Tim Geithner used to be Treasury secretary, and before that he was president of the New York Federal Reserve Bank, and before that he was an undersecretary of Treasury in the Clinton administration. Today, regulatory filings reveal that he's obtained a personal line of credit from JPMorgan. He plans to use the money to invest in a $12 billion private equity fund that Warburg Pincus, where he works now, is raising.
The reason he needs the loan is that partners in private equity companies are typically expected to put some of their own money into these funds, in order to show to passive investors that everyone's incentives are aligned. The problem for Geithner is that unlike most high-ranking private equity guys, he's not personally rich. He drew a healthy salary as a Cabinet secretary and a Fed guy, but not the kind of big-shot money someone in private equity might accumulate.

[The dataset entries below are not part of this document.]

Relaxed point defects in Ca4Li4Sb3As (Pmn21)

Each is one defect in a periodic cell, named by the atoms that it adds and removes. Nearby atoms may have rearranged, and its site needn't be the most stable one. Unless it was free, the lattice is the bulk crystal's, which may come from another functional.

One As vacancy (As7Ca32Li32Sb24, charge +3), relaxed in r2SCAN+rVV10:
95
Lattice="9.0904 8.1702 -7.5204 9.0904 -8.1702 -7.5204 -9.0904 8.1702 -7.5204" pbc="T T T"
Sb 6.841 9.446 -20.481
Ca 9.09 7.669 -18.95
Ca 6.797 4.436 -18.772
Ca 11.384 4.436 -18.772
Li 6.664 9.52 -17.724
Sb 4.555 2.854 -17.07
As 9.09 2.868 -17.067
Sb 13.625 2.855 -17.07
Sb 4.573 11.06 -17.084
Sb 2.264 6.914 -16.771
Sb 6.832 6.946 -16.788
Li 9.09 5.399 -16.342
Li 4.555 5.542 -16.052
Ca 9.091 0.532 -15.162
Ca 4.545 0.409 -15.127
Ca 13.636 0.408 -15.126
Ca 4.539 8.58 -15.13
Ca 2.256 3.732 -15.037
Ca 6.858 3.718 -15.01
Ca 11.322 3.718 -15.009
Ca 2.228 11.872 -15.001
Li 2.351 6.697 -13.901
Li 6.678 6.658 -13.852
As 4.567 5.316 -13.325
Sb 9.09 5.347 -13.323
Sb 0 13.455 -13.348
Sb 0 5.292 -13.248
Sb 6.83 1.246 -13.012
Sb 11.351 1.247 -13.011
Sb 2.25 1.276 -12.961
Sb -2.268 9.41 -13.012
Sb 2.269 9.41 -13.012
Sb 6.823 9.431 -13.035
Li 0.001 2.664 -12.692
Li 4.582 2.698 -12.535
Li 13.599 2.697 -12.535
Li 4.525 10.865 -12.447
Li 9.091 2.645 -12.265
Li 0 10.79 -12.286
Ca 4.604 -0.499 -11.411
Ca 13.575 -0.499 -11.41
Ca 9.09 -0.426 -11.382
Ca -2.503 4.564 -11.383
Ca 2.503 4.563 -11.383
Ca 0 7.76 -11.353
Ca 4.553 7.765 -11.394
Ca 9.09 7.784 -11.318
Ca 6.801 -3.74 -11.201
Ca 11.381 -3.739 -11.201
Ca 6.803 4.474 -11.241
Ca 11.379 4.474 -11.24
Li 2.426 1.35 -10.205
Li 6.911 1.491 -10.125
Li 11.269 1.491 -10.125
Li -2.182 9.661 -10.124
Li 2.181 9.661 -10.123
Li 6.904 9.673 -10.109
Sb 4.517 2.889 -9.564
As 9.09 -5.299 -9.526
As 9.09 2.881 -9.548
Sb 6.825 -1.256 -9.251
Sb 2.256 -1.223 -9.267
Sb -6.818 6.948 -9.242
Sb -2.281 6.886 -9.245
Sb 2.28 6.885 -9.245
Sb 6.817 6.948 -9.242
Li 9.09 -2.714 -8.735
Li 9.09 5.455 -8.75
Li 4.534 -2.628 -8.532
Li -4.598 5.575 -8.546
Li 4.597 5.574 -8.545
Li -0.001 5.7 -8.546
Ca 9.091 -7.747 -7.666
Ca 4.552 0.41 -7.609
Ca 9.091 0.472 -7.649
Ca 6.834 -4.439 -7.516
Ca 6.862 3.702 -7.481
Ca 0.001 0.104 -7.418
Ca -2.504 3.831 -7.299
Ca 2.503 3.831 -7.299
Li 6.741 -1.473 -6.382
Li -6.743 6.671 -6.352
Li 6.744 6.672 -6.352
Li 2.413 -1.512 -6.332
Li -2.336 6.72 -6.345
Li 2.336 6.72 -6.344
Sb 0 5.229 -5.854
As 4.524 -2.855 -5.805
As -4.559 5.311 -5.757
As 4.56 5.312 -5.758
Sb 2.268 1.261 -5.514
Li 4.566 2.696 -4.928
Li 0 2.618 -4.777
Ca 4.535 -0.404 -3.874
Li 2.186 1.504 -2.589

One Li vacancy (As8Ca32Li31Sb24, charge -1), relaxed in r2SCAN+rVV10:
95
Lattice="9.0904 8.1702 -7.5204 9.0904 -8.1702 -7.5204 -9.0904 8.1702 -7.5204" pbc="T T T"
Sb 6.8 9.428 -20.538
Ca 9.09 7.952 -18.913
Ca 6.781 4.47 -18.76
Ca 11.401 4.47 -18.76
Li 6.888 9.639 -17.589
Sb 4.549 2.86 -17.071
Sb 13.631 2.86 -17.071
Sb 4.555 11.032 -17.076
As 9.09 2.868 -17.047
Sb 2.283 6.926 -16.785
Sb 6.814 6.922 -16.771
Li 9.09 5.464 -16.294
Li 4.541 5.529 -16.024
Ca 9.091 0.429 -15.169
Ca 4.555 0.4 -15.127
Ca 13.628 0.4 -15.127
Ca 4.544 8.576 -15.13
Ca 2.218 3.708 -14.991
Ca 6.854 3.721 -15.006
Ca 11.325 3.721 -15.005
Ca 2.236 11.897 -14.997
Li 2.374 6.676 -13.868
Li 6.72 6.668 -13.871
Sb 0 5.404 -13.393
As 4.541 5.293 -13.292
Sb 9.091 5.317 -13.309
Sb 0 13.519 -13.289
Sb 2.292 1.257 -13.017
Sb 6.834 1.252 -13.019
Sb 11.349 1.252 -13.019
Sb -2.273 9.43 -13.011
Sb 2.275 9.429 -13.012
Sb 6.814 9.401 -12.991
Li 4.54 2.721 -12.505
Li 13.641 2.722 -12.505
Li 4.546 10.878 -12.492
Li 9.091 2.644 -12.263
Li 0.001 10.819 -12.269
Ca 4.54 -0.426 -11.409
Ca 9.09 -0.395 -11.362
Ca 13.64 -0.426 -11.408
Ca 4.525 7.686 -11.394
Ca -0.001 7.752 -11.385
Ca -2.098 4.283 -11.289
Ca 2.1 4.283 -11.289
Ca 9.09 7.764 -11.345
Ca 6.774 -3.714 -11.237
Ca 11.408 -3.714 -11.237
Ca 6.77 4.454 -11.239
Ca 11.412 4.455 -11.238
Li 2.201 1.469 -10.069
Li 6.901 1.499 -10.108
Li 11.279 1.499 -10.108
Li -2.185 9.658 -10.117
Li 2.184 9.659 -10.117
Li 6.893 9.658 -10.106
Sb 4.535 2.862 -9.556
As 9.09 -5.312 -9.532
As 9.09 2.866 -9.515
As 0 2.824 -9.413
Sb 2.275 -1.247 -9.25
Sb 6.806 -1.244 -9.265
Sb -2.263 6.884 -9.275
Sb 2.262 6.885 -9.275
Sb -6.812 6.918 -9.246
Sb 6.811 6.917 -9.247
Li 9.09 -2.711 -8.77
Li 0 5.436 -8.712
Li 9.09 5.464 -8.728
Li 4.548 -2.641 -8.504
Li -4.532 5.521 -8.519
Li 4.531 5.521 -8.519
Ca 9.091 -7.704 -7.599
Ca 0.001 0.415 -7.609
Ca 4.548 0.406 -7.609
Ca 9.091 0.405 -7.615
Ca 6.871 -4.462 -7.47
Ca -2.232 3.7 -7.468
Ca 2.231 3.699 -7.468
Ca 6.853 3.727 -7.477
Li 2.371 -1.503 -6.351
Li -2.355 6.667 -6.359
Li 2.356 6.666 -6.359
Li 6.718 -1.493 -6.347
Li -6.721 6.695 -6.339
Li 6.722 6.695 -6.339
As 4.55 -2.878 -5.772
As -4.54 5.297 -5.764
Sb 0 5.313 -5.768
As 4.541 5.297 -5.764
Sb 2.278 1.23 -5.472
Li 4.546 2.708 -4.971
Li 0.001 2.63 -4.743
Ca 4.564 -0.485 -3.874
Li 2.196 1.489 -2.586

Li in place of one Ca atom (As8Ca31Li33Sb24, charge -1), relaxed in r2SCAN+rVV10:
96
Lattice="9.0904 8.1702 -7.5204 9.0904 -8.1702 -7.5204 -9.0904 8.1702 -7.5204" pbc="T T T"
Sb 6.823 9.404 -20.542
Ca 9.094 7.751 -18.896
Ca 6.802 4.427 -18.748
Ca 11.383 4.428 -18.749
Li 6.907 9.67 -17.648
Sb 4.56 2.844 -17.076
Sb 13.625 2.844 -17.076
Sb 4.55 11.024 -17.081
As 9.093 2.936 -17.009
Sb 2.279 6.911 -16.772
Sb 6.815 6.925 -16.777
Li 9.093 5.477 -16.248
Li 4.552 5.524 -16.03
Ca 9.092 0.421 -15.221
Ca 4.565 0.393 -15.141
Ca 13.618 0.392 -15.141
Ca 4.538 8.576 -15.126
Ca 2.238 3.715 -14.999
Ca 6.873 3.701 -15.014
Ca 11.313 3.7 -15.015
Ca 2.236 11.863 -14.996
Li 6.734 6.67 -13.876
Li 2.353 6.676 -13.844
Sb 0.004 5.31 -13.312
As 4.551 5.3 -13.288
Sb 9.094 5.309 -13.304
Sb 0.003 13.461 -13.316
Sb 2.272 1.234 -13.021
Sb 6.83 1.243 -13.016
Sb 11.355 1.244 -13.015
Sb -2.272 9.404 -13.016
Sb 2.277 9.404 -13.017
Sb 6.827 9.419 -13.018
Li 4.542 2.711 -12.506
Li 13.644 2.712 -12.506
Li 4.541 10.877 -12.51
Li 0.003 2.64 -12.275
Li 9.093 2.631 -12.267
Li 0.003 10.666 -12.19
Li 0.004 7.528 -11.481
Ca 4.549 -0.446 -11.4
Ca 9.094 -0.409 -11.365
Ca 13.639 -0.446 -11.4
Ca 4.539 7.737 -11.389
Ca 9.094 7.767 -11.366
Ca 6.772 -3.724 -11.24
Ca 11.414 -3.724 -11.242
Ca 6.779 4.449 -11.238
Ca 11.407 4.449 -11.24
Ca -2.291 4.487 -11.241
Ca 2.296 4.487 -11.242
Li -2.07 9.586 -10.178
Li 2.073 9.586 -10.178
Li 2.186 1.5 -10.127
Li 6.909 1.486 -10.11
Li 11.275 1.486 -10.11
Li 6.901 9.662 -10.112
Sb 4.545 2.854 -9.56
As 9.093 -5.315 -9.525
As 0.002 2.863 -9.531
As 9.093 2.852 -9.523
Sb 6.818 -1.258 -9.251
Sb 2.281 -1.246 -9.256
Sb -6.814 6.915 -9.256
Sb -2.271 6.91 -9.255
Sb 2.277 6.909 -9.256
Sb 6.82 6.916 -9.256
Li 0.002 5.471 -8.807
Li 9.093 -2.723 -8.734
Li 9.093 5.442 -8.744
Li 4.544 -2.646 -8.509
Li -4.541 5.527 -8.512
Li 4.546 5.527 -8.512
Ca 9.091 -7.74 -7.642
Ca 0.001 0.444 -7.643
Ca 4.555 0.406 -7.605
Ca 9.092 0.403 -7.582
Ca 6.857 -4.453 -7.476
Ca -2.226 3.728 -7.495
Ca 2.23 3.728 -7.497
Ca 6.86 3.694 -7.475
Li 2.364 -1.5 -6.356
Li -6.726 6.66 -6.356
Li -2.351 6.671 -6.365
Li 2.357 6.671 -6.365
Li 6.734 6.661 -6.355
Li 6.747 -1.492 -6.321
As 4.545 -2.869 -5.767
As -4.542 5.298 -5.763
Sb 0.003 5.302 -5.786
As 4.547 5.299 -5.763
Sb 2.268 1.249 -5.497
Li 4.555 2.707 -4.99
Li 0.003 2.637 -4.745
Ca 4.559 -0.433 -3.868
Li 2.192 1.492 -2.592

Relaxed surfaces of ZrPbO4 (P2/c)

Miller indices refer to the conventional cell with roughly a = 4.9 Å, b = 5.8 Å, c = 5.4 Å, beta = 90.5°. A slab's termination, or an adsorbate's site, needn't be the most stable one. Unless it was free, the lattice is the bulk crystal's, which may come from another functional.

A (010) slab (16 O, 4 Pb and 4 Zr atoms), relaxed in r2SCAN+rVV10:
24
Lattice="4.9999 0 0 0.0242 5.3353 0 0 0 25.4603" pbc="T T F"
O 3.758 2.879 7.528
O 1.279 5.124 7.528
Pb 2.506 1.334 8.074
Zr 0.018 4.001 8.713
O 3.88 0.316 9.282
O 1.132 2.351 9.282
O 3.909 3.035 10.373
O 1.127 4.968 10.373
Zr 0.006 1.334 10.882
Pb 2.518 4.001 11.649
O 3.671 0.427 12.128
O 1.341 2.24 12.128
O 3.683 3.095 13.332
O 1.353 4.908 13.332
Pb 2.506 1.334 13.811
Zr 0.018 4.001 14.578
O 3.897 0.367 15.087
O 1.115 2.3 15.087
O 3.892 2.984 16.178
O 1.145 5.019 16.178
Zr 0.006 1.334 16.748
Pb 2.518 4.001 17.386
O 3.746 0.212 17.932
O 1.266 2.456 17.932

A (11-1) slab (32 O, 8 Pb and 8 Zr atoms), relaxed in r2SCAN+rVV10:
48
Lattice="7.3285 0 0 -3.4277 6.888 0 0 0 26.6768" pbc="T T F"
O -0.403 4.959 7.547
O 2.46 4.86 7.775
O 4.746 2.697 7.863
O 0.664 2.29 8.365
Pb 2.776 2.917 8.441
Zr 0.992 6.01 8.49
O 2.85 0.661 8.552
Zr -1.022 3.532 8.747
Pb 0.829 0.177 9.001
O 6.058 0.342 9.319
O -2.397 5.046 9.615
O 0.497 4.804 9.972
O 2.973 3.077 10.577
O -1.459 2.933 10.802
O 0.921 0.819 11.058
Pb 6.117 0.967 11.52
Zr 4.438 4.355 11.529
O 4.019 0.405 11.571
O 2.865 5.665 11.874
Zr 2.49 1.709 12.046
Pb 0.768 5.113 12.04
O -1.348 5.265 12.539
O 1.004 3.132 12.739
O 3.927 2.981 13.029
O 6.356 1.177 13.648
O 1.95 1.026 13.938
O 0.875 5.78 14.138
Zr 0.465 2.449 14.63
Pb -1.241 5.932 14.637
O 3.99 5.38 14.803
O -1.064 3.753 15.106
Zr 2.418 6.69 15.148
Pb 4.166 3.191 15.156
O 2.034 3.339 15.619
O 4.414 1.225 15.875
O -0.018 1.081 16.1
O -0.97 6.241 16.705
O 1.924 5.999 17.062
O 4.225 3.816 17.358
Pb 2.126 3.981 17.675
Zr 3.977 0.626 17.93
O 0.105 3.497 18.125
Pb 0.179 1.241 18.236
Zr -1.465 5.035 18.187
O 2.291 1.867 18.311
O 5.537 1.46 18.814
O -2.933 6.185 18.902
O -0.07 6.087 19.13

A (100) slab (48 O, 12 Pb and 12 Zr atoms), relaxed in r2SCAN+rVV10:
72
Lattice="7.9158 0 0 0.7236 7.8827 0 0 0 29.9997" pbc="T T F"
Pb 5.006 1.971 7.312
Pb 4.861 6.128 7.489
O 1.626 1.292 8.44
O 4.714 0.148 8.536
O 1.414 2.527 8.497
O 6.311 5.179 8.73
O 6.616 2.157 8.821
O 4.093 3.312 8.819
O 8.59 7.601 8.809
O 3.116 5.964 8.908
Zr 6.262 0.315 9.928
Zr 6.048 3.734 9.987
Zr 2.788 4.189 10.034
Zr 2.313 7.468 10.039
O 5.459 1.858 11.118
O 4.436 4.563 11.146
O 1.774 5.775 11.067
O 0.152 0.643 11.169
O 2.343 2.635 11.29
O 7.645 3.831 11.259
O 6.641 6.63 11.293
O 3.935 7.764 11.302
Pb 3.875 1.678 12.483
Pb 0.502 2.221 12.499
Pb 8.133 5.631 12.507
Pb 4.812 6.211 12.504
O 6.3 5.136 13.637
O 4.726 0.081 13.686
O 2.028 1.217 13.672
O 1.119 4.03 13.65
O 6.812 2.065 13.895
O 4.15 3.251 13.902
O 3.2 6.007 13.876
O 8.484 7.185 13.909
Zr 6.282 0.285 15.004
Zr 5.984 3.623 14.996
Zr 2.659 4.203 14.996
Zr 2.414 7.587 15.004
O 0.2 0.657 16.098
O 5.454 1.843 16.105
O 4.505 4.606 16.09
O 1.874 5.783 16.124
O 2.323 2.69 16.328
O 7.54 3.827 16.313
O 3.955 7.761 16.349
O 6.69 6.654 16.363
Pb 3.849 1.687 17.501
Pb 0.475 2.23 17.517
Pb 8.178 5.58 17.496
Pb 4.857 6.159 17.493
O 4.621 0.076 18.74
O 2.007 1.272 18.709
O 1.139 4.027 18.697
O 6.349 5.161 18.707
O 4.198 3.265 18.831
O 6.807 2.05 18.882
O 3.3 6.015 18.932
O 8.554 7.227 18.853
Zr 6.218 0.174 20.013
Zr 2.761 4.322 19.961
Zr 2.286 7.601 19.966
Zr 6.004 3.593 20.071
O 1.957 5.827 21.091
O 0.257 0.596 21.18
O 5.65 1.751 21.179
O 4.399 4.19 21.191
O 6.679 6.612 21.27
O 2.937 1.381 21.503
O 7.553 3.76 21.463
O 2.724 2.616 21.559
Pb 8.129 5.662 22.511
Pb 7.26 1.937 22.687

A (110) slab (24 O, 6 Pb and 6 Zr atoms), relaxed in r2SCAN+rVV10:
36
Lattice="5.3354 0 0 -0.0227 7.6937 0 0 0 25.1824" pbc="T T F"
O 2.42 7.407 7.511
O 0.318 3.413 7.648
O 4.995 0.569 8.242
O 3.074 4.306 8.212
Pb 3.946 6.27 8.248
Zr 4.131 2.416 8.309
O 0.424 5.793 9.163
O 2.3 2.048 9.286
Zr 1.343 3.928 9.31
Pb 1.396 0.132 9.407
O 4.956 2.884 10.079
O 3.066 6.709 10.174
O 2.219 4.093 11.25
O 0.397 0.214 11.323
Pb 3.962 3.065 11.98
Zr 3.993 6.919 11.99
O 3.05 1.153 12.1
O 4.89 5.083 12.108
O 0.423 2.61 13.075
O 2.263 6.541 13.083
Zr 1.32 0.775 13.192
Pb 1.351 4.629 13.203
O 3.094 3.601 13.933
O 4.916 7.48 13.859
O 2.247 0.984 15.008
O 0.356 4.81 15.103
Pb 3.917 7.561 15.775
Zr 3.97 3.766 15.872
O 3.013 5.646 15.896
O 4.888 1.9 16.019
Pb 1.367 1.424 16.934
Zr 1.181 5.277 16.873
O 0.318 7.125 16.94
O 2.239 3.388 16.97
O 4.994 4.281 17.534
O 2.893 0.287 17.671
Relaxed structures from a DFT study of B at the coincidence interface of Ru(0001) with N-terminated TiN(111)

They can include metastable forms and reference structures, such as a clean host or a free molecule. Learned potentials proposed many of the starting structures, and made any amorphous part.

A slab (BN52Ru96Ti39), relaxed in r2SCAN with the first 42 atoms held:
188
Lattice="10.8172 0 0 -5.4086 9.368 0 0 0 32.32" pbc="T T F"
Ti 9.144 0.447 12.426
Ti 2.055 4.119 12.426
Ti -0.004 6.265 12.419
Ti 2.906 6.959 12.419
Ti -2.037 8.423 12.426
Ti 0.85 9.132 12.419
Ti 4.148 1.972 12.506
Ti 7.049 2.635 12.461
Ti -0.861 3.333 12.506
Ti 4.997 4.84 12.461
Ti -2.885 5.514 12.461
Ti 5.874 7.683 12.506
Ti 1.251 1.207 12.551
N 6.66 4.33 13.327
N 5.814 1.442 13.391
N 8.689 2.129 13.389
N 3.739 3.672 13.389
N -1.234 5.041 13.391
N 4.582 6.506 13.391
N -3.267 7.187 13.389
N 2.965 0.698 13.546
N 0.834 2.946 13.546
N 1.654 5.78 13.539
N -0.399 7.939 13.539
N 2.498 8.637 13.539
N 5.362 9.345 13.546
Ru 1.289 4.349 15.199
Ru -1.455 8.971 15.199
Ru 3.919 9.037 15.199
Ru 2.671 1.917 15.264
Ru 5.382 1.933 15.306
Ru 8.087 2.047 15.318
Ru -0.074 2.081 15.264
Ru 3.969 4.234 15.318
Ru 6.66 4.33 15.319
Ru -1.444 4.422 15.306
Ru 2.573 6.64 15.287
Ru 5.222 6.634 15.306
Ru -2.895 6.707 15.318
Ru -0.114 6.713 15.287
Ru -4.252 8.99 15.264
Ru 1.293 9.004 15.287
N 0.007 0.008 6.517
N 2.911 0.729 6.517
N 5.825 1.448 6.505
N 8.743 2.166 6.507
N 0.835 2.884 6.517
N 3.744 3.607 6.507
N 6.66 4.33 6.498
N -1.244 5.047 6.505
N 1.667 5.767 6.502
N 4.582 6.494 6.505
N -3.325 7.216 6.507
N -0.416 7.934 6.502
N 2.503 8.655 6.503
Ti 1.251 7.452 7.243
Ti 4.575 0.246 7.26
Ti 7.489 0.969 7.253
Ti -0.414 1.687 7.272
Ti 2.5 2.409 7.272
Ti 5.411 3.13 7.252
Ti 8.323 3.848 7.252
Ti 0.421 4.566 7.26
Ti 3.335 5.292 7.253
Ti 6.246 6.011 7.252
Ti -1.662 6.728 7.253
Ti 4.165 8.176 7.26
Ti -3.741 8.892 7.272
N 9.162 0.487 8.803
N 1.251 1.207 8.825
N 4.157 1.929 8.804
N 7.078 2.651 8.793
N -0.827 3.363 8.804
N 2.081 4.084 8.803
N 4.997 4.807 8.793
N -2.913 5.531 8.793
N 0.001 6.249 8.787
N 2.918 6.971 8.787
N 5.832 7.698 8.804
N -2.081 8.418 8.803
N 0.834 9.136 8.787
Ti 0.008 0.005 9.946
Ti 2.913 0.732 9.946
Ti 5.809 1.436 9.916
Ti 8.737 2.156 9.917
Ti 0.832 2.884 9.946
Ti 3.739 3.618 9.918
Ti 6.66 4.33 9.887
Ti -1.226 5.039 9.915
Ti 1.673 5.783 9.904
Ti 4.579 6.513 9.916
Ti -3.314 7.215 9.917
Ti -0.405 7.921 9.904
Ti 2.485 8.652 9.905
N 4.578 0.24 11.143
N 7.493 0.962 11.126
N 5.407 3.124 11.11
N 8.33 3.847 11.11
N 0.425 4.571 11.142
N 3.326 5.292 11.126
N 6.242 6.017 11.11
N -1.657 6.735 11.126
N 1.251 7.452 11.139
N 4.159 8.178 11.142
N -0.404 1.688 11.176
N 2.495 2.399 11.176
N -3.747 8.902 11.176
Ru -0.106 0.437 17.338
Ru 2.593 0.418 17.338
Ru 5.294 0.414 17.346
Ru 8.016 0.431 17.336
Ru 1.26 2.764 17.338
Ru -0.087 5.106 17.347
Ru 2.602 5.102 17.336
Ru -1.462 7.456 17.336
Ru 1.249 7.452 17.331
Ru 3.948 7.468 17.347
Ru 3.951 2.749 17.363
Ru -1.437 2.775 17.363
Ru 6.663 2.775 17.374
Ru -2.815 5.112 17.375
Ru 5.308 5.103 17.374
Ru -4.175 7.464 17.363
Ru -0.097 1.989 19.496
Ru 2.599 1.978 19.495
Ru 5.31 1.982 19.487
Ru 8.014 1.993 19.487
Ru -1.456 4.335 19.487
Ru 1.253 4.324 19.468
Ru 3.956 4.32 19.488
Ru 6.656 4.328 19.497
Ru -2.817 6.672 19.488
Ru -0.108 6.669 19.464
Ru 2.603 6.667 19.465
Ru 5.298 6.667 19.486
Ru -4.167 9.016 19.495
Ru -1.463 9.009 19.468
Ru 1.25 9.016 19.464
Ru 3.953 9.019 19.468
Ru 5.305 0.425 21.63
Ru 8.005 0.425 21.626
Ru -1.453 2.765 21.639
Ru 3.945 2.763 21.638
Ru 6.655 2.763 21.638
Ru -2.807 5.112 21.639
Ru -0.108 5.112 21.63
Ru 2.597 5.111 21.626
Ru 5.297 5.111 21.638
Ru 3.947 7.449 21.63
Ru -4.165 7.458 21.639
Ru -1.458 7.452 21.625
Ru 1.246 7.451 21.622
Ru -0.105 0.426 21.654
Ru 2.596 0.427 21.655
Ru 1.245 2.765 21.655
Ru 1.243 4.345 23.728
Ru -1.445 9.003 23.727
Ru 3.934 9.004 23.728
Ru -0.11 1.985 23.789
Ru 2.595 1.986 23.789
Ru 5.297 1.984 23.767
Ru 8.005 1.983 23.767
Ru -1.458 4.329 23.767
Ru 3.944 4.328 23.767
Ru 6.651 4.329 23.765
Ru -2.812 6.674 23.767
Ru -0.112 6.67 23.767
Ru 2.597 6.668 23.767
Ru 5.297 6.672 23.766
Ru -4.165 9.012 23.789
Ru 1.244 9.015 23.767
Ru 5.302 0.429 25.809
Ru 8.003 0.43 25.809
Ru -1.485 2.782 25.822
Ru 3.972 2.78 25.821
Ru 6.65 2.762 25.807
Ru -2.811 5.111 25.807
Ru -0.114 5.109 25.809
Ru 2.599 5.107 25.81
Ru 5.294 5.112 25.808
Ru -4.167 7.423 25.821
Ru -1.466 7.449 25.809
Ru 3.95 7.447 25.809
Ru 1.244 7.451 25.804
Ru -0.171 0.389 25.897
Ru 2.658 0.389 25.893
Ru 1.237 2.841 25.894
B 1.247 1.207 27.075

This Geithner story is a pretty perfect example of something Bernie Sanders has been complaining about on the campaign trail. Polls show Sanders as overwhelmingly likely to beat Hillary Clinton in the New Hampshire primary tomorrow. His likely victory is in part driven by a message that denounces both the Democratic and Republican establishments as part of a "corrupt system" that involves unseemly ties to Wall Street and the corporate world.
Geithner's loan shows how that does and doesn't work out. There's no evidence to believe Geithner did any special favors for Warburg Pincus in any of his government jobs, and little reason to believe that JPMorgan had anything other than a basic business interest in advancing this line of credit. From JPMorgan's perspective, it's a no-brainer move to make, and if one bank hadn't been willing to do it, another bank would have. There's no quid pro quo here, and by conventional standards there's no scandal.
But even if there's nothing technically wrong with this setup, it is exactly why Sanders's message is resonating. By conventional standards it's normal for the Democratic Party to appoint someone like Geithner: a Treasury secretary who is also the kind of person who could comfortably be a partner at a private equity firm and get a line of credit from a major global bank to paper over the fact that he's not as rich as those colleagues. It's not a scandal; it's just how the game is played.
And for many Sanders supporters, that is precisely what's wrong.